All search engines and most websites store cookies on a computer.

Cookies are small files planted on personal computers to track Internet use, enabling the site to remember the user’s preferences for things like e-commerce and sites that require log-in will automatically expire two years after the last visit to Google’s site, the company’s global privacy counsel, Peter Gleischer, wrote on a blog today.

Mountain View, Calif.-based Google previously designed its cookies to expire in 2038, he said.

The thinking was that users could always delete the cookies if they wanted, but in actuality, not everyone knew how to do that or even thought to.

“After listening to feedback from our users and from privacy advocates, we have concluded that it would be a good thing for privacy to significantly shorten the lifetime of our cookies–as long as we could find a way to do so without artificially forcing users to re-enter their basic preferences at arbitrary points in time,” Gleischer wrote in a Google blog post.

Users can also set their cookie preferences through management settings on their own personal computers, Gleischer said.

“Users who do not return to Google will have their cookies auto-expire after 2 years.
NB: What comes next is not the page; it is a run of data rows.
| Value | Source | Arithmetic | Change |
| --- | --- | --- | --- |
| Volume expansion, first order (10⁻⁶/K) | supercell, mesh and strain | 68.21 − 68.14 | 0.07 |
| Volume expansion, first order (10⁻⁶/K) | the two theories | 64.09 − 68.14 | −4.05 |
| Volume expansion, first order (10⁻⁶/K) | the overall force ratio to DFT | 68.14 × (0.91²/1.05 − 1) | −14.40 |
| Volume expansion, quasi-harmonic over volume (10⁻⁶/K) | the two theories | 68.14 − 64.09 | 4.05 |
| Volume expansion, quasi-harmonic over volume (10⁻⁶/K) | the fit's range | 66.74 − 64.09 | 2.65 |
| Volume expansion, quasi-harmonic over volume (10⁻⁶/K) | the overall force ratio to DFT | 64.09 × (0.91²/1.05 − 1) | −13.54 |
| Grüneisen parameter, αBV/Cv | supercell, mesh and strain | 0.73 − 0.72 | 0.01 |
| Grüneisen parameter, αBV/Cv | the two theories | −4.05 × 0.0106, which is BV/Cv in 10⁶ K | −0.04 |
| Grüneisen parameter, αBV/Cv | the overall force ratio to DFT | 0.72 × (0.91/1.05 − 1) | −0.10 |
| Cp (J/(K mol of atoms)) | supercell, mesh and strain | 20.19 − 20.19 | 0.00 |
| Cp (J/(K mol of atoms)) | the expansion's bar | 2 × 14.96/68.14 × 0.30, which is Cp − Cv | 0.13 |
| Vibrational entropy (J/(K mol of atoms)) | supercell, mesh and strain | 21.42 − 21.42 | 0.00 |
| Vibrational entropy (J/(K mol of atoms)) | the overall force ratio to DFT | 1.5R × ln 0.91 | −1.18 |
| Static bulk modulus (GPa) | supercell, mesh and strain | 29.71 − 29.70 | 0.01 |
| Static bulk modulus (GPa) | the overall force ratio to DFT | 29.70 × (1/0.91 − 1) | 2.94 |
| Bulk modulus, quasi-harmonic over volume (GPa) | the fit's range | 26.97 − 26.50 | 0.47 |
| Bulk modulus, quasi-harmonic over volume (GPa) | the overall force ratio to DFT | 26.50 × (1/0.91 − 1) | 2.62 |

A value's bar is the root of the sum of the squares of its changes, and at least one in the last place that is printed.

### The polymorph's values

| At 300 K | Value | Error bar | The bar covers |
| --- | --- | --- | --- |
| Volume expansion, first order (10⁻⁶/K) | 68.1 | ±15.0 | supercell, mesh and strain; the two theories; the overall force ratio to DFT |
| Volume expansion, quasi-harmonic over volume (10⁻⁶/K) | 64.1 | ±14.4 | the two theories; the fit's range; the overall force ratio to DFT |
| Grüneisen parameter, αBV/Cv | 0.72 | ±0.11 | supercell, mesh and strain; the two theories; the overall force ratio to DFT |
| Cp (J/(K mol of atoms)) | 20.19 | ±0.13 | supercell, mesh and strain; the expansion's bar |
| Vibrational entropy (J/(K mol of atoms)) | 21.42 | ±1.18 | supercell, mesh and strain; the overall force ratio to DFT |
| Static bulk modulus (GPa) | 29.7 | ±2.9 | supercell, mesh and strain; the overall force ratio to DFT |
| Bulk modulus, quasi-harmonic over volume (GPa) | 26.5 | ±2.7 | the fit's range; the overall force ratio to DFT |
| Cp (J/(g K)) | 0.726 | ±0.005 | supercell, mesh and strain; the expansion's bar |
| Debye temperature of the hot limit, from the mean square frequency (K) | 699 | not calculated | nothing |

The linear expansion of F2 at 300 K, to first order and in 10⁻⁶/K, is:

| Run | Along a | Along b | Along c | Least principal value | Middle | Greatest |
| --- | --- | --- | --- | --- | --- | --- |
| Main | 30.5 | 11.2 | 26.6 | 10.4 | 27.3 | 30.5 |
| Repeated with other settings | 30.5 | 11.1 | 26.6 | 10.2 | 27.3 | 30.6 |

As a test, six supercells were drawn from the harmonic phonons' own distribution of displacements, with zero-point motion. This is the rms force that the harmonic constants miss in them, as a share of the whole, at the first of 100, 300 and 600 K where it passes 40%. The test's supercell is smaller than the phonons', and has harmonic constants of its own. A large share need not shift an element's mean frequency much.

| T (K) | All atoms of F2 | F | Mn | Co |
| --- | --- | --- | --- | --- |
| 600 | 34% | 35% | 30% | 45% |

No bar covers anharmonicity beyond the quasi-harmonic level or the functional's error. The test against DFT enters only as overall ratios of the forces in a fixed cell, and strains nothing, so the potential's error can be far over these bars, most of all in the bulk modulus. The potential has no spins, so magnetic order, its heat capacity and its coupling to the lattice are left out. For Co in F2 45% of the rms force isn't harmonic at 600 K, so that element's motion is rough from there. No separate long-range electric term is added to the phonons, so the splitting of longitudinal from transverse optical modes is missing at Γ and rough near it. Values above room temperature assume that the phase survives.

The route over volume fits a parabola to the phonons' free energy and entropy. On the same volumes, other polynomials give:

| T (K) | Fit | Volume expansion (10⁻⁶/K) | Bulk modulus (GPa) |
| --- | --- | --- | --- |
| 600 | Parabola, as above | 62.8 | 25.2 |
| 600 | Cubic | 46.7 | 32.3 |
| 600 | Quartic | 42.0 | 35.7 |

So these quasi-harmonic values hang on the fit's order, which no bar covers. The higher orders also follow the noise more, so they don't replace the parabola's.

Regular Google users will have their cookies auto-renew, so that their preferences are not lost,” he writes.

The European Union’s data-protection agency has criticized Google for holding onto user information for too long. The New York State Consumer Protection Board on May 9 urged U.S. regulators to delay Google’s $3.1 billion takeover of online advertising company DoubleClick Inc. until the company better protects consumers’ privacy rights.

In practice, however, only a miniscule number of people will be affected by the change.

Online privacy advocates expect Google’s new “cookie policy” to change little since the two-year lifespan of tracking software renews with each visit so people must stop using Google for the entire period for the cookies to self-destruct.

“Google’s change does not tame the cookie monster, of course,” wrote Internet privacy expert Jim Harper on the Technology Liberation Front website.

“It remains with you to tame the cookie monster, if that is what you care to do. Your web browser provides you the ability to control them, which gives you the responsibility to do so. I control mine.”

In recent months, it has introduced several steps to reassure its users over the use of personal information. In March the search giant said it would anonymise personal data it receives from users’ web searches after 18 months.

That is because if anyone visits Google even once in the next two years, the cookie expiration date will be extended. In other words, visiting on July 16, 2007, will reset the cookie to expire around July 16, 2009. Visiting any time between those two dates will automatically extend the life of the cookie–renewing it, effectively–for another two years.

None of the other leading search engines have made any statements over anonymising IP addresses or shortening cookie lifespan.